Paytm CEO Vijay Shekhar Sharma said on Wednesday that the company's share market performance has been in line with that of global peers in the sector over the past six months due to macroeconomic factors.
“Macro factors like quantitative easing, free money due to US monetary policy and other parameters led to a spook in the market in terms of pricing the IPO. Paytm’s shares have received a similar response to that of global peers in the last six months…But that is not a complete reasoning. What happened to the IPO is still a question,” he said.
At Rs 1,083.4 at the end of today’s trading session, Paytm’s stock price has declined 50 per cent from its issue price of Rs 2,150. The stock hit a high of Rs 1,961.05 on November 18, but has failed to touch its issue price since listing.
On a lighter note, Sharma indicated that he would have bought more shares of Paytm if he could as it was trading cheaply. “It is just that my compliance team says I cannot buy back for six months,” he said.
According to analysts, the market has punished the stock for a thinly spread business model, scant revenues and an unclear path to profitability. While Paytm valued its IPO at Rs 1.49 trillion ($20 billion), it currently has a market capitalisation of around Rs 70,240 crore ($9.5 billion).
Speaking at the India Digital summit organised by IAMAI, Sharma said the right way to benchmark Paytm's loan business performance would be to measure its growth in terms of number of loans disbursals in the past three years against a three-decades old player like Bajaj Finance. However, he maintained that Paytm's smaller average ticket size of loans is by design to be such to ensure better quality of loans.
“The problem of our country has been that the metric people chase is the size of loans. The better metric is the quality of loans. If we had Rs 5,000, Rs 10,000, Rs 15,000 loan sizes we would have been a better country today,” he said.

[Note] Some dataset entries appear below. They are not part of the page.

First-principles data

Task: estimate the r²SCAN result for LaRh2PtB (P4/mmm).
Answer: cell length a 4.319 Å, c 4.254 Å, density ρ 11.52 g/cm³, mean nearest-neighbour (NN) spacing 2.321 Å and average distance d_avg from Pt to the 2 nearest atoms 2.127 Å

Q: What does revTPSS give for Ag7In (Fm-3m)?
A: The density of states N(E) averaged over approximately E_F ± 0.2 eV is 0.203 states/eV per atom.

Q: What does BLYP give for AgHg2GaSe2S2 (Fmm2)?
A: The calculated band gap is 0.0 eV.

Task: estimate the GW (G₀W₀@r2SCAN) result for thiogallate-type CdAl2Se4 (fixed MgAl2Se4 cell).
Answer: calculated E_g (direct) 3.637 eV
In the lab, unstrained CdAl2Se4 (I-4) shows a band gap of 3.08 eV (13 K, optical energy gap).

Q: What does r²SCAN give for LaCO3F (P-62m) (sheared by +3.6% between the [0001] and [11-20] axes)?
A: The E_strain is 1.882 meV atom⁻¹ and the shear component of the stress tensor is 1.337 GPa.

Task: estimate the HSE06 result for Li4CuNBrCl (Imm2).
Answer: average distance d_avg from Cl to the 6 nearest atoms 2.590 Å

Q: What does HSE06+D3(BJ) give for ZrTi2S2Se4 (P3m1) (remark: without LO-TO splitting)?
A: The ω_max(Γ) is 373 cm^-1.

Task: estimate the HSE06 result for Li2PbGeTeS2Se (Cm).
Answer: average distance d_avg from S to the 3 nearest atoms 2.437 Å and average distance d_avg from Te to the 3 nearest atoms 2.709 Å

Q: What does r2SCAN+SOC give for CaAlIn (I4/mmm)?
A: The mean atomic volume is 25 Å^3/atom.

Q: What does LDA+SOC give for BaAg2GaGe (I-4m2) (remark: doubtful: it includes the strain energy of another functional's geometry)?
A: The formation enthalpy is -0.3 eV per atom.

Task: estimate the SOGGA result for B2NP (R3m).
Answer: density of states N(E) averaged over approximately E_F ± 0.2 eV 0.036 states/eV per atom

Q: What does r²SCAN give for GaB4P4Sb (I-4) (remark: without LO-TO splitting)?
A: The ω_max(Γ) is 736 cm^-1.

Q: What does rev-vdW-DF2 give for PbTe (P63/mmc) ((11-20) biaxial strain, ε_∥ = +2.4%, ε_⊥ = 0) (remark: without LO-TO splitting)?
A: The ω_max(Γ) is 96 cm^-1.
In the lab, unstrained PbTe (rocksalt, Fm-3m) shows a highest zone-centre phonon of 31.46 cm⁻¹ (296 K, inelastic neutron scattering).

Task: estimate the HSE06 result for Hf2GeN4 (I-42d) (+1.2% uniaxial strain parallel to [001]).
Answer: mean atomic volume 13 Å^3/atom

Task: estimate the r²SCAN result for ZrAuAl (P63/mmc).
Answer: formation enthalpy -0.7 eV per atom

Task: estimate the r²SCAN result for MoPt2Al (P4/mmm).
Answer: wavenumber of the lowest-lying optical phonon at the Brillouin zone centre (negative if imaginary) 80.07 cm^-1

Q: What does SevenNet-0 (machine-learned potential) give for Ba2Ag5SbSe5S (Cm)?
A: The wavenumber of the lowest-lying optical phonon at the Brillouin zone centre (negative if imaginary) is -105.8 cm^-1.

Task: estimate the optB88-vdW result for Rh2Cu3 (I4/mmm).
Answer: calculated band gap 0.0 eV

Task: estimate the vdW-DF-cx+SOC result for TiMoS3Se (Cm).
Answer: density of states N(E) averaged over approximately E_F ± 0.2 eV 0.580 states/eV per atom

Q: What does MACE-MPA-0 (machine-learned potential) give for NaCdIrH6 (F-43m)?
A: The formation enthalpy is -0.3 eV per atom.

Q: What does PET-OMat-S (machine-learned potential) give for Ga3AlN3Sb (Cm) (-2.4% equibiaxial strain in (001)) (remark: without LO-TO splitting)?
A: The ω_max(Γ) is 574 cm^-1.

Q: What does EAM (force field) give for MoCuAl4 (P4/mmm) (remark: doubtful: it relaxed to a cell whose proportions differ from the given one's by over 8%)?
A: The mean atomic volume is 19 Å^3/atom.

Q: What does HSE06 give for MgAuGa (F-43m)?
A: The formation enthalpy is -0.4 eV per atom.

Task: estimate the PBEsol result for TaSnSi2CGe3 (Cm).
Answer: bulk modulus 80 GPa

Task: estimate the PBEsol+DMFT result for VNb (P4/nmm).
Answer: max. long-lived d moment (PM state) 0.405 Bohr magnetons, largest instantaneous d-shell moment m_inst 1.926 Bohr magnetons and mass enhancement factor 1.295

Q: What does LDA give for Be2PN3 (Cmc21) (+1.5% uniaxial strain parallel to [001])?
A: The calculated E_g (direct) is 5.286 eV.

Q: What does PBEsol give for CsH2N (Cm) (remark: without LO-TO splitting)?
A: The ω_max(Γ) is 3358 cm^-1.

Q: What does PBEsol give for PbBiVO5 (P-1) (-1% uniaxial strain parallel to [001])?
A: The wavenumber of the lowest-lying optical phonon at the Brillouin zone centre (negative if imaginary) is 44.04 cm^-1, the ε_∞ (isotropic average) is 5.361 and the mean long-wavelength refractive index is 2.315.

Q: What does rVV10 give for Te4Sb3AsCl4 (Cm) (-3% biaxial strain in the (001) plane, other dimensions held)?
A: The calculated band gap is 0.6 eV.

Q: What does PET-OMat-S (machine-learned potential) give for PbSn3Te4 (Cmmm)?
A: The wavenumber of the lowest-lying optical phonon at the Brillouin zone centre (negative if imaginary) is -35.44 cm^-1.

Task: estimate the TASK result for Ca6ZrSe8 (Fm-3m) (-2.25% equibiaxial strain in (001)).
Answer: calculated band gap 2.7 eV

Task: estimate the r2SCAN+D3(BJ) result for HfV2C2 (Immm).
Answer: mean atomic volume 12 Å^3/atom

This week brokerage firm Macquarie came out with a report on Paytm, maintaining its ‘underperform’ rating and cutting its target price for the stock to Rs 900. It flagged attrition in the company’s senior management, its average merchant loan size at sub-Rs 5,000 levels over the past year and regulatory uncertainty in fintech and insurance spaces as concerns.
According to Macquarie analysts, the Reserve Bank of India’s proposed digital payments regulations could cap wallet charges. This business still accounts for 70 per cent of Paytm’s overall gross revenues and, hence, any such regulation could impact revenue significantly. Add to that the recent rejection of Paytm’s foray into insurance by the Insurance Regulatory and Development Authority. “We believe this could impact the company’s prospects of getting a banking license,” the Macquarie analysts noted.
However, the Paytm CEO countered the argument saying that government policy and RBI regulation have done anything to hurt fintech in the country. “It is only a problem when somebody tries to act smart with the regulator. That is when the regulator says ‘I know what you are doing there,’” he quipped.
Sharma also said that although online insurance and wealth management offer good opportunities to the fintech sector due to under-penetration, it is lending that has the biggest capacity of generating revenues in financial services.
On being asked what the biggest areas of opportunity for technology start-ups in the country during the next decade, he pointed to healthcare and electric vehicles. “I have been driving an EV for the last one month and no one can go back to their earlier automobiles after using an EV… And healthcare because it is what people are ready to pay for,” he said.